I assume your example isn’t being streamed in chunks so that’s why it works?

I cant comment on your examples I am afraid, but in the case at hand the chunk methods only apply to the current chunk.

Are you sure you are working with chunks? If you are not, remove() would certainly remove everything.

Yes, .replace() only replaces that individual chunk of text. To deal with the split-chunk problem you’ll need to both buffer and remove the text chunks as you see them, until you see text.lastInTextNode === true. At that point, run the replacement code on the entire buffer, replace the last text chunk, and reset the buffer. (This is essentially the same as what @sandro suggested.)

Something like this should do the trick:

let handler = {
  text(text) {
    buffer += text.text

    if (text.lastInTextNode) {
      // We're done with this text node -- search and replace and reset.
      text.replace(buffer.replace(pattern, replacement))
      buffer = ''
    } else {
      // This wasn't the last text chunk, and we don't know if this chunk
      // will participate in a match. We must remove it so the client
      // doesn't see it.
      text.remove()
    }
  }
}

let response = new HTMLRewriter()
    .on("*", handler)
    .transform(response)

Something to keep in mind is that this will be defeated by opening elements:

<p>some.domain.to<strong>replace</strong></p>

This situation would be much more difficult to handle generically.

Harris

2 Likes

@ahmed2, what you describe is not the intended behavior, nor what I see in my own tests. Could you post a self-contained example?

Note that if you were to call .remove() on an element (not a text chunk), then it would have the described effect.

1 Like

That makes a lot of sense, thanks harris!

Thanks for the explanation and example, @harris. I reworked my code based on your example and now I get the results I want. I must’ve made a mistake in my regex matching or something similar and misattributed the strange behavior to the HTMLRewriter.

On that note, can you answer the following:

  1. Individual text chunks are streamed to the client, right?

  2. Is there any way to buffer the response to the client until the HTMLRewriter encounters a specific tagName and then start streaming?

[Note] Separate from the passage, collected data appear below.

Simulation summary

- monoclinic Gd₄N₂S₃ [#12]: r²SCAN shifted to the HSE06 gap calculated E_onset − Eg 0.87 eV, energy at which direct absorption first reaches 10 per micrometre 3.53 eV, α at 589 nm (direct transitions only) 0.00 per μm, ideal PCE at 0.5 μm absorber thickness (direct transitions only) 5.8 %
- trigonal PaPuMoO₆ [#163]: r²SCAN shifted to the HSE06 gap calculated E_onset − Eg 0.10 eV, energy at which direct absorption first reaches 10 per micrometre 1.09 eV, α at 589 nm (direct transitions only) 34 per μm, ideal PCE at 0.5 μm absorber thickness (direct transitions only) 27.3 %
- monoclinic Tl₃Ba₂US₆ [#12]: r²SCAN+rVV10 shifted to the HSE06 gap calculated E_onset − Eg 0.49 eV, energy at which direct absorption first reaches 10 per micrometre 3.27 eV, α at 589 nm (direct transitions only) 0.00 per μm, ideal PCE at 0.5 μm absorber thickness (direct transitions only) 6.9 %
- monoclinic Tl₂LaTbSe₄ [#10]: r²SCAN+rVV10 shifted to the HSE06 gap (remark: 4f levels left out) calculated E_onset − Eg 0.98 eV, energy at which direct absorption first reaches 10 per micrometre 3.43 eV, α at 589 nm (direct transitions only) 0.017 per μm, ideal PCE at 0.5 μm absorber thickness (direct transitions only) 5.8 %
- tetragonal Fr₂PbCl₄ [#139]: r²SCAN shifted to the HSE06 gap + SOC calculated E_onset − Eg 0.00 eV, energy at which direct absorption first reaches 10 per micrometre 3.81 eV, α at 589 nm (direct transitions only) 0.00 per μm, ideal PCE at 0.5 μm absorber thickness (direct transitions only) 14.7 %
- IrSe2F [P3m1]: r²SCAN+rVV10 shifted to the HSE06 gap calculated E_onset − Eg 0.52 eV, energy at which direct absorption first reaches 10 per micrometre 2.54 eV, α at 589 nm (direct transitions only) 0.00 per μm, ideal PCE at 0.5 μm absorber thickness (direct transitions only) 10.0 %
- KLaSe4 [P4/nbm]: r²SCAN+rVV10 shifted to the HSE06 gap calculated E_onset − Eg 0.81 eV, energy at which direct absorption first reaches 10 per micrometre 2.82 eV, α at 589 nm (direct transitions only) 0.00 per μm, ideal PCE at 0.5 μm absorber thickness (direct transitions only) 9.1 %
- orthorhombic Bi₂ZrO₅ [#62]: r²SCAN shifted to the HSE06 gap calculated E_onset − Eg 0.70 eV, energy at which direct absorption first reaches 10 per micrometre 3.66 eV, α at 589 nm (direct transitions only) 0.00 per μm, ideal PCE at 0.5 μm absorber thickness (direct transitions only) 3.7 %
r2SCAN+SOC + Boltzmann transport with a constant mean free path run on Lu₃Ni₇B₂ (space group P6₃/mmc, No. 194), r2SCAN structure (remark: the same calculation in r2SCAN missed its lab check) finished: ordinary R_H (B ∥ a, B → 0, 295 K) = -3.61 ×10⁻¹⁰ m³/C, low-field ordinary Hall coefficient R_H at 295 K for B ∥ c = -0.212 ×10⁻¹⁰ m³/C, directional mean of the ordinary Hall coefficient for ω_cτ ≪ 1 at 295 K (R_H < 0 for electrons) = -2.48 ×10⁻¹⁰ m³/C
DFT (r2SCAN) run on amorphous multicomponent oxide with In, Ga and Zn cations in a mole ratio of 5:1:3, Zn atom (neighbours O at 1.89, 2.03 and 2.24 Å; nearest metal Zn at 2.93 Å; 1.79 Å from the defect) with the most spin in its sphere at an O vacancy (charge +1; the missing O was bonded to 3 In and 1 Zn; nearest metals Zn at 1.8 Å, In at 2.2 Å, In at 2.3 Å, In at 2.5 Å and In at 3.6 Å) (remark: not checked against measurements; a learned potential made the glass; it may ionize in a larger cell; the isotropic part lacks core polarization; this form is never the stable one in HSE06) finished: A_iso(⁶⁷Zn) = 386 MHz, principal ⁶⁷Zn hyperfine coupling constant of smallest magnitude = 377 MHz, principal value of A(⁶⁷Zn) with the second-largest magnitude = 379 MHz, ⁶⁷Zn hyperfine principal value (largest in magnitude) = 402 MHz
r2SCAN+rVV10 run on hydrogenated amorphous silicon carbide (SiC:H) with 42% H (modelled as Si40C44H60), reaction Si-C + H2O → Si-OH + H-C of one molecule with one Si-C bond, at one 1.88 Å bond picked as typical, with the attacked Si bonded to 4 C, and the leaving C to 2 H and 2 Si at angles of 107°, 108° and 111° to the bond, in the product (remark: the glass is a bond-switching model) finished: Si–C distance (attacked atom to leaving atom) = 3.22 Å, distance between the attacked Si and the O of the molecule = 1.67 Å, distance between the O of the molecule and the transferred H = 2.45 Å, distance of the transferred hydrogen atom from the leaving carbon atom = 1.08 Å
transition-state theory on r2SCAN+rVV10 run on bare ruthenium(0001), tetrakis(dimethylamido)hafnium adsorbed on a full inhibitor layer of 1-hexyne (bound by BuCCH → C6H9* + ½ H2; 6.3 per nm²), less one molecule per cell,, 1.57 nm² cell, gas at 10 Pa (remark: not checked against measurements; with estimated vibrations) finished: log10 θ_mol,eq (fractional, non-reactive) at 250 °C = -10.3
CCSD(T)//ωB97X-D3(BJ) run on gas-phase bond fission of RhOI yielding RhI + O (remark: not checked against measurements; some of this molecule's thresholds have a large triples correction) finished: bond dissociation energy at 0 K = 3.86 eV
HSE06 on r2SCAN+rVV10 geometries run on Mg in place of Zn paired with Mg in place of Zn at the 180° domain wall on (21-30) in wurtzite ZnO, an IDB* with a kink every 2½ cells, whose step moves those kinks, charge 0, defect at (0.333, 0.667, 0) and (-0.333, 0.333, -0.5) of the non-polar parent's cell, one defect per 89 Å² of wall (remark: not checked against measurements) finished: E_b to the domain wall (positive if attractive) = 0.021 eV, magnitude of the defect energy difference between the two domains = 0.001 eV
DD-PBE0 run on substitutional Cl on the O site in amorphous In-Zn-O (In:Zn = 5:1), at an O site originally bonded to In at 2.04 Å, In at 2.11 Å, In at 2.15 Å, Fermi level at the conduction band minimum, against ½Cl2 and ½O2 (remark: a learned potential made the glass; not checked against measurements; one site in one model) finished: charged-state formation energy (q = +1) = 1.05 eV
DFT (r2SCAN) run on GeTe (space group R3m), (11-20) surface, polar rhombohedral structure, 16.8 Å slab, with a stepped cut in a cell of 6.08 × 8.81 Å at 94°, for the Te atom 2.02 Å below the outermost atom finished: q_Bader = -0.39 e, minimum Te-Ge distance = 2.744 Å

DFT results

mBJ predicts that Ga4Se3S5 in P1 (+2.4% biaxial strain in the (001) plane, other dimensions held) has a calculated band gap of 1.75 eV.

QSGW gives SrMg2Bi2 in I4/mmm (-1% biaxial strain in the (001) plane) a calculated band gap of 0.49 eV.

DFT-PBEsol predicts that NbZrAs in I4/mmm, tetragonal (-1.6% biaxial strain in the (001) plane) has a calculated band gap of 0.00 eV.

DFT-HSE06 predicts that CuZnV2 in P4mm, tetragonal (on the lattice of V2AuCu) has a calculated band gap of 0.00 eV.

HISS gives RuNb3 in Fm-3m, cubic (at 5 GPa) a calculated band gap of 0.00 eV.

DD-r2SCANH+SOC gives Ba3SrBi2In2S10 in Cm a calculated band gap of 2.41 eV.

DD-r2SCANH gives YClBr2 in C2/m, monoclinic (+2.25% biaxial strain in the (001) plane) a calculated band gap of 7.17 eV.

r2SCAN0+SOC predicts that Sn4STe3 in R-3m, rhombohedral (+2% uniaxial strain along [11-20], other dimensions held) (remark: doubtful: the cells may be in different spin or electronic states, so their differences needn't come from the stated change) has a calculated band gap of 0.48 eV.

TASK gives Rb3K3Hg3Te2Se in Imm2 (at 1 GPa) a calculated band gap of 3.35 eV.

RS-DDH predicts that Ca2NBr in R3m, rhombohedral has a calculated band gap of 3.91 eV.

DFT-PBEsol gives Ge2ZrTiO8 in Cmm2 a calculated band gap of 1.75 eV.

DFT-HSE06 predicts that Hf2YN3 in P-3m1, trigonal (+2% uniaxial strain along [0001], other dimensions held) has a calculated band gap of 0.00 eV.

DFT (LDA) gives Na2Li2Ca4SbAsP2 in Pm a calculated band gap of 1.33 eV.

DFT-PBEsol gives MoZnO4 in P2/c, monoclinic (-1.5% uniaxial strain along [001]) a calculated band gap of 2.14 eV. As measured, unstrained MoZnO4 (wolframite, P2/c) has a band gap of 3.22 eV.

HISS gives HfSn2S5Se in P3m1 a calculated band gap of 1.60 eV.

HSEsol gives SnLu4N2S in P-6m2, hexagonal (on the lattice of Sc4SnN2S) a calculated band gap of 0.00 eV.

DFT-HSE06 gives KIBr2 in R-3m, rhombohedral a calculated band gap of 2.84 eV.

DD-r2SCANH+SOC gives GaAl3Mg2O8 in Cm, monoclinic a calculated band gap of 8.14 eV.

DFT-PBEsol gives Pb2SiS4 in Ama2, orthorhombic a calculated band gap of 1.61 eV.

DFT-HSE06 gives ThNF in R-3m, rhombohedral a calculated band gap of 3.29 eV. As measured, it has a band gap of 3.0 eV (approximate experimental value).

HISS predicts that GaIn3P4 in R3m, rhombohedral has a calculated band gap of 1.67 eV. As measured, In0.75Ga0.25P (P63mc) has a band gap of 1.6 eV (nanostructure, 10 K, photoluminescence assigned to band-to-band emission).

DFT-HSE06 gives Ni2Pd2V in C2/m, monoclinic a calculated band gap of 0.00 eV.

DFT-HSE06 predicts that B2NP in P-4m2, tetragonal has a calculated band gap of 2.01 eV.

DD-r2SCANH gives CaTiTeO6 in P312 a calculated band gap of 5.45 eV.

First-principles data

We ran r2SCAN+rVV10 on PdIn (space group P213) and found that its shear modulus is 38 GPa and its E-modulus is 105 GPa. We ran DFT (r2SCAN) on Ca7YPd8 (space group Pm-3m) (spin-orbit: if heavy) and found that its r2SCAN square-wire resistivity ρ (w = 8 nm, T = 300 K, any SOC correction included) is 22.0 μΩ·cm. When Li3CrF6 (space group Pna21) is calculated with r2SCAN+U (remark: the magnetic order is undecided), the net spin moment is 0.0 μB per atom. When α-germanium monosulfide is calculated with r2SCAN+D4, the cell volume per atom is 21 Å3/atom. When GeS (Pnma) is measured, the volume is 20.48 Å³/atom (diffraction).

formula & space group & system & expt. & functional & computed energy band gap [eV] \\
\hline
4H-ZnS & - & - & band gap 3.85 eV (4H) & BLYP & 2.2 \\
In3N2As & P3m1 & - & - & LAK & 0.0 \\
C2 Pd1 Rb2 & P-3m1 & - & optical gap 2.77 eV (at the absorption edge's inflection point, at an unstated temperature, by diffuse reflectance, on a powder) & revPBE & 1.6 \\
CrB-type NiB & - & at 9 GPa & NiB (Cmcm) at ambient pressure: band gap 0 eV (metallic, no gap) & LDA (VWN) & 0.0 \\
ZrTiGe2 & R-3m & - & - & PBE & 0.0 \\
hexagonal GaN & - & at 12 GPa & GaN (P63mc) at ambient pressure: band gap 3.39 eV (300 K) & r2SCAN & 2.9 \\
zinc-blende BP & F-43m & at 2 GPa & BP (F-43m) at ambient pressure: band gap 2.1 eV & HSE06 & 2.1 \\
antifluorite Na2O & - & - & - & rSCAN & 2.6 \\
ordered Hf0.5Ti0.5Si2 & F222 & - & - & r2SCAN & 0.0 \\
Ni3 P1 & P6322 & - & Ni3 P1 (I-4): band gap 0 eV (a metal, no gap) & r2SCAN & 0.0 \\
Rb1 S2 Y1 & R-3m & -1% biaxial strain in the (0001) plane & Rb1 S2 Y1 (R-3m): band gap 4.04 eV (doped, band edge in photoluminescence excitation) & mBJ & 3.3 \\
Al & Fm-3m & -0.5% uniaxial strain along [110] & unstrained Al (Fm-3m): band gap 0 eV (a metal, no gap) & PBE & 0.0 \\
C2 V1 Zr1 & R-3m & - & - & r2SCAN & 0.0 \\
cassiterite (SnO2) & - & +4.5% biaxial strain in the (001) plane & unstrained SnO2 (rutile, P42/mnm): band gap 3.6 eV (single crystal) & GW (G₀W₀@PBE) & 1.8 \\
Al1 B1 N2 & R3m & -3% biaxial strain in the (11-20) plane, other dimensions held & - & PBEsol & 2.9 \\
Nb1 Se1 & Pm-3m & - & - & LDA & 0.0 \\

I’m trying to parse some content in the head and add it to the response header before streaming (Non-streaming HTMLRewriter response?)?

Hi @ahmed2,

Assuming the response returned from HTMLRewriter.transform() is being streamed to the client, then yes. More pedantically, once the JS handler is done with the chunk, the (possibly modified) text chunk is enqueued to be read from the transformed response body. It will wait for something to read it, either the script itself via something like Response.arrayBuffer(), a ReadableStream reader, or by passively streaming back to the client via event.respondWith(). Further chunks will not be read and parsed until the already-processed chunk has been consumed, to minimize instantaneous memory usage.

Good question – I’ll respond in that thread.